Old-time, backroom politics faced down hundreds of chanting protesters from each side of the highly charged gay marriage debate in New York on Monday as the issue stalled again over whether religious groups could be protected from discrimination charges under a same-sex marriage law.
And Albany’s notoriously entrenched politics won, for now.
After a three-hour conference behind closed doors, while groups from each side waited in a stifling hot hallway, Senate Republicans emerged without comment. A vote within the conference to even move the bill to the floor for final legislative approval was pushed to at least Tuesday as private negotiations continue between Republican Senate leader Dean Skelos and Democratic Gov. Andrew Cuomo, who made same-sex marriage a major initiative.
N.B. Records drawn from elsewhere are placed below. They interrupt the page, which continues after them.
Relaxed structures: PtPd9Au2

One point defect at a time was put into PtPd9Au2: Pd vacancy (site 1 of 4); Pd vacancy (site 3 of 4); Au vacancy. The perfect cell has 24 atoms. Its lattice was held, and the atoms relaxed.

A neutral Pd vacancy (site 1 of 4) in PtPd9Au2 (P4/mmm), 24-atom cell, relaxed in r2SCAN:
{"group": "I4/mmm", "cell": {"a": 5.592, "c": 23.567}, "sites": [["Au", "8g", 0, 0.5, 0.1639], ["Pd", "2b", 0, 0, 0.5], ["Pd", "4e", 0, 0, 0.1645], ["Pd", "4e", 0, 0, 0.335], ["Pd", "8f", 0.25, 0.25, 0.25], ["Pd", "16m", 0.2463, 0.2463, 0.0781], ["Pt", "4c", 0, 0.5, 0]]}

A neutral Pd vacancy (site 1 of 4) in PtPd9Au2 (P4/mmm), 24-atom cell, relaxed in PBEsol:
{"group": "I4/mmm", "cell": {"a": 5.546, "c": 23.355}, "sites": [["Au", "8g", 0, 0.5, 0.1642], ["Pd", "2b", 0, 0, 0.5], ["Pd", "4e", 0, 0, 0.1648], ["Pd", "4e", 0, 0, 0.3349], ["Pd", "8f", 0.25, 0.25, 0.25], ["Pd", "16m", 0.2464, 0.2464, 0.0786], ["Pt", "4c", 0, 0.5, 0]]}

A neutral Pd vacancy (site 3 of 4) in PtPd9Au2 (P4/mmm), 24-atom cell, relaxed in r2SCAN:
{"group": "I4mm", "cell": {"a": 5.592, "c": 23.567}, "sites": [["Au", "4b", 0, 0.5, 0.1655], ["Au", "4b", 0, 0.5, 0.3336], ["Pd", "2a", 0, 0, 0.0008], ["Pd", "2a", 0, 0, 0.3331], ["Pd", "2a", 0, 0, 0.5001], ["Pd", "2a", 0, 0, 0.666], ["Pd", "2a", 0, 0, 0.8338], ["Pd", "8c", 0.2478, 0.2478, 0.2485], ["Pd", "8c", 0.248, 0.248, 0.0827], ["Pd", "8c", 0.2499, 0.2499, 0.4187], ["Pt", "4b", 0, 0.5, 0.001]]}

A neutral Pd vacancy (site 3 of 4) in PtPd9Au2 (P4/mmm), 24-atom cell, relaxed in PBEsol:
{"group": "I4mm", "cell": {"a": 5.546, "c": 23.355}, "sites": [["Au", "4b", 0, 0.5, 0.1657], ["Au", "4b", 0, 0.5, 0.3334], ["Pd", "2a", 0, 0, 0.0008], ["Pd", "2a", 0, 0, 0.333], ["Pd", "2a", 0, 0, 0.5002], ["Pd", "2a", 0, 0, 0.6662], ["Pd", "2a", 0, 0, 0.8337], ["Pd", "8c", 0.2478, 0.2478, 0.2485], ["Pd", "8c", 0.2481, 0.2481, 0.083], ["Pd", "8c", 0.2499, 0.2499, 0.4185], ["Pt", "4b", 0, 0.5, 0.001]]}

A neutral Au vacancy in PtPd9Au2 (P4/mmm), 24-atom cell, relaxed in r2SCAN:
{"group": "I4mm", "cell": {"a": 5.592, "c": 23.567}, "sites": [["Au", "2a", 0, 0, 0.1658], ["Au", "2a", 0, 0, 0.333], ["Au", "2a", 0, 0, 0.8331], ["Pd", "4b", 0, 0.5, 0.002], ["Pd", "4b", 0, 0.5, 0.1658], ["Pd", "4b", 0, 0.5, 0.3321], ["Pd", "8c", 0.2461, 0.2461, 0.7471], ["Pd", "8c", 0.2464, 0.2464, 0.5843], ["Pd", "8c", 0.25, 0.25, 0.4187], ["Pt", "2a", 0, 0, 0.0008], ["Pt", "2a", 0, 0, 0.5015]]}

A neutral Au vacancy in PtPd9Au2 (P4/mmm), 24-atom cell, relaxed in PBEsol:
{"group": "I4mm", "cell": {"a": 5.546, "c": 23.355}, "sites": [["Au", "2a", 0, 0, 0.1659], ["Au", "2a", 0, 0, 0.3329], ["Au", "2a", 0, 0, 0.833], ["Pd", "4b", 0, 0.5, 0.0019], ["Pd", "4b", 0, 0.5, 0.1659], ["Pd", "4b", 0, 0.5, 0.3321], ["Pd", "8c", 0.2462, 0.2462, 0.7472], ["Pd", "8c", 0.2464, 0.2464, 0.5844], ["Pd", "8c", 0.25, 0.25, 0.9185], ["Pt", "2a", 0, 0, 0.0009], ["Pt", "2a", 0, 0, 0.5015]]}

Relaxed structures: VMnAlC

The amount of Sn in VMnAlC was varied, by putting it in place of one Al atom (next to 6 Al and 6 Mn) in cells of 32 and 16 atoms. In each cell the atoms and the lattice relaxed.

Sn substituting for Al (next to 6 Al and 6 Mn) in VMnAlC (P-6m2), 12.5% Sn, spin-polarized, relaxed in PBE (VASP):
{"group": "P-6m2", "cell": {"a": 5.825, "c": 12.712}, "sites": [["Al", "1e", "2/3", "1/3", 0], ["Al", "3j", 0.1664, 0.3328, 0], ["Al", "3k", 0.0016, 0.5008, 0.5], ["C", "2h", "1/3", "2/3", 0.2569], ["C", "6n", 0.334, 0.167, 0.2588], ["Mn", "2i", "2/3", "1/3", 0.3375], ["Mn", "6n", 0.1693, 0.3385, 0.3349], ["Sn", "1b", 0, 0, 0.5], ["V", "2g", 0, 0, 0.1697], ["V", "6n", 0.5008, 0.0015, 0.169]]}

Sn substituting for Al (next to 6 Al and 6 Mn) in VMnAlC (P-6m2), 25% Sn, spin-polarized, relaxed in PBE (VASP):
16
Lattice="2.947 0 0 -1.4735 2.5522 0 0 0 25.4001" pbc="T T T"
V 0 1.701 2.055
C 0 0 3.177
Mn 1.473 0.851 4.122
Sn 0 1.701 6.35
Mn 1.473 0.851 8.579
C 0 0 9.523
V 0 1.701 10.645
Al 1.473 0.851 12.787
V 0 1.701 14.923
C 0 0 16.04
Mn 1.473 0.851 17.016
Al 0 1.701 19.05
Mn 1.473 0.851 21.084
C 0 0 22.061
V 0 1.701 23.177
Al 1.473 0.851 25.314

Relaxed structures: SnGeSiN4

In SnGeSiN4, every Sn atom was replaced by Zr, Hf or Pb. Each began in the structure of SnGeSiN4, and the atoms and the lattice relaxed within its symmetry.

PbGeSiN4 (Pm), held on the lattice of SnGeSiN4, relaxed in PBE (VASP):
{"group": "Pm", "cell": {"a": 8.161, "b": 3.152, "c": 8.217, "beta": 118.4}, "sites": [["Ge", "1a", 0.4151, 0, 0.1785], ["Ge", "1a", 0.8542, 0, 0.2593], ["N", "1a", 0.2862, 0, 0.3204], ["N", "1a", 0.6726, 0, 0.3323], ["N", "1a", 0.7693, 0, 0.0095], ["N", "1a", 0.9594, 0, 0.7247], ["N", "1b", 0.3216, 0.5, 0.6393], ["N", "1b", 0.3666, 0.5, 0.0392], ["N", "1b", 0.6494, 0.5, 0.5987], ["N", "1b", 0.9979, 0.5, 0.3404], ["Pb", "1b", 0.1362, 0.5, 0.7512], ["Pb", "1b", 0.6054, 0.5, 0.8428], ["Si", "1a", 0.7275, 0, 0.5626], ["Si", "1b", 0.2384, 0.5, 0.4011]]}

Relaxed structures: NiMg

In NiMg, one Ni atom in 16 was replaced by Ag, Pt or Au. All runs used one cell of 32 atoms, in which the atoms and the lattice relaxed.

NiMg (Pm-3m), relaxed in r2SCAN+rVV10 (VASP):
{"group": "Pm-3m", "cell": {"a": 3.001}, "sites": [["Mg", "1b", 0.5, 0.5, 0.5], ["Ni", "1a", 0, 0, 0]]}

Ag substituting for Ni in NiMg (Pm-3m), 1 in 16, relaxed in PBEsol (VASP):
{"group": "Fm-3m", "cell": {"a": 12.115}, "sites": [["Ag", "4a", 0, 0, 0], ["Mg", "32f", 0.1244, 0.1244, 0.3756], ["Mg", "32f", 0.1283, 0.1283, 0.1283], ["Ni", "4b", 0, 0, 0.5], ["Ni", "8c", 0.25, 0.25, 0.25], ["Ni", "24d", 0, 0.25, 0.25], ["Ni", "24e", 0, 0, 0.2499]]}

Ag substituting for Ni in NiMg (Pm-3m), 1 in 16, relaxed in r2SCAN+rVV10 (VASP):
{"group": "Fm-3m", "cell": {"a": 12.082}, "sites": [["Ag", "4a", 0, 0, 0], ["Mg", "32f", 0.1244, 0.1244, 0.3756], ["Mg", "32f", 0.1283, 0.1283, 0.1283], ["Ni", "4b", 0, 0, 0.5], ["Ni", "8c", 0.25, 0.25, 0.25], ["Ni", "24d", 0, 0.25, 0.25], ["Ni", "24e", 0, 0, 0.2502]]}

Pt substituting for Ni in NiMg (Pm-3m), 1 in 16, relaxed in PBEsol (VASP):
{"group": "Fm-3m", "cell": {"a": 12.076}, "sites": [["Mg", "32f", 0.1247, 0.1247, 0.3753], ["Mg", "32f", 0.1266, 0.1266, 0.1266], ["Ni", "4b", 0, 0, 0.5], ["Ni", "8c", 0.25, 0.25, 0.25], ["Ni", "24d", 0, 0.25, 0.25], ["Ni", "24e", 0, 0, 0.2495], ["Pt", "4a", 0, 0, 0]]}

Pt substituting for Ni in NiMg (Pm-3m), 1 in 16, relaxed in r2SCAN+rVV10 (VASP):
{"group": "Fm-3m", "cell": {"a": 12.04}, "sites": [["Mg", "32f", 0.1247, 0.1247, 0.3753], ["Mg", "32f", 0.1266, 0.1266, 0.1266], ["Ni", "4b", 0, 0, 0.5], ["Ni", "8c", 0.25, 0.25, 0.25], ["Ni", "24d", 0, 0.25, 0.25], ["Ni", "24e", 0, 0, 0.2499], ["Pt", "4a", 0, 0, 0]]}

Au substituting for Ni in NiMg (Pm-3m), 1 in 16, relaxed in PBEsol (VASP):
{"group": "Fm-3m", "cell": {"a": 12.11}, "sites": [["Au", "4a", 0, 0, 0], ["Mg", "32f", 0.1245, 0.1245, 0.3755], ["Mg", "32f", 0.128, 0.128, 0.128], ["Ni", "4b", 0, 0, 0.5], ["Ni", "8c", 0.25, 0.25, 0.25], ["Ni", "24d", 0, 0.25, 0.25], ["Ni", "24e", 0, 0, 0.2498]]}

Au substituting for Ni in NiMg (Pm-3m), 1 in 16, relaxed in r2SCAN+rVV10 (VASP):
{"group": "Fm-3m", "cell": {"a": 12.076}, "sites": [["Au", "4a", 0, 0, 0], ["Mg", "32f", 0.1245, 0.1245, 0.3755], ["Mg", "32f", 0.128, 0.128, 0.128], ["Ni", "4b", 0, 0, 0.5], ["Ni", "8c", 0.25, 0.25, 0.25], ["Ni", "24d", 0, 0.25, 0.25], ["Ni", "24e", 0, 0, 0.2501]]}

This doesn’t mean too much for either side right now. Perhaps there will be language that allows religious individuals to refuse to marry gay couples, but I hope that it is very, very limited. After all, it isn’t like it’s okay for a state-employed notary to refuse marriage to a black couple, so why carve out a difference concerning gay couples? Of course, that is what they’re doing when it comes to private organizations, but they need to be equally careful there.
What I find interesting about this whole thing is the sort of arguments coming from the religious right. Of course we still have all those invalid arguments from religion. Apparently it was never explained to these people that the U.S. government is secular; it, in fact, does not endorse or condemn Christianity. But what we don’t have anymore is the argument that we must – we just MUST! – follow the will of the people. The reason why is obvious:
Support for marriage equality/same-sex marriage/gay marriage is at a new high in New York, according to today’s new Quinnipiac Poll…Voters in the survey backed legalizing marriage between same-sex couples 58-36%, “higher than ever while statistically unchanged from 56-38% April 14.”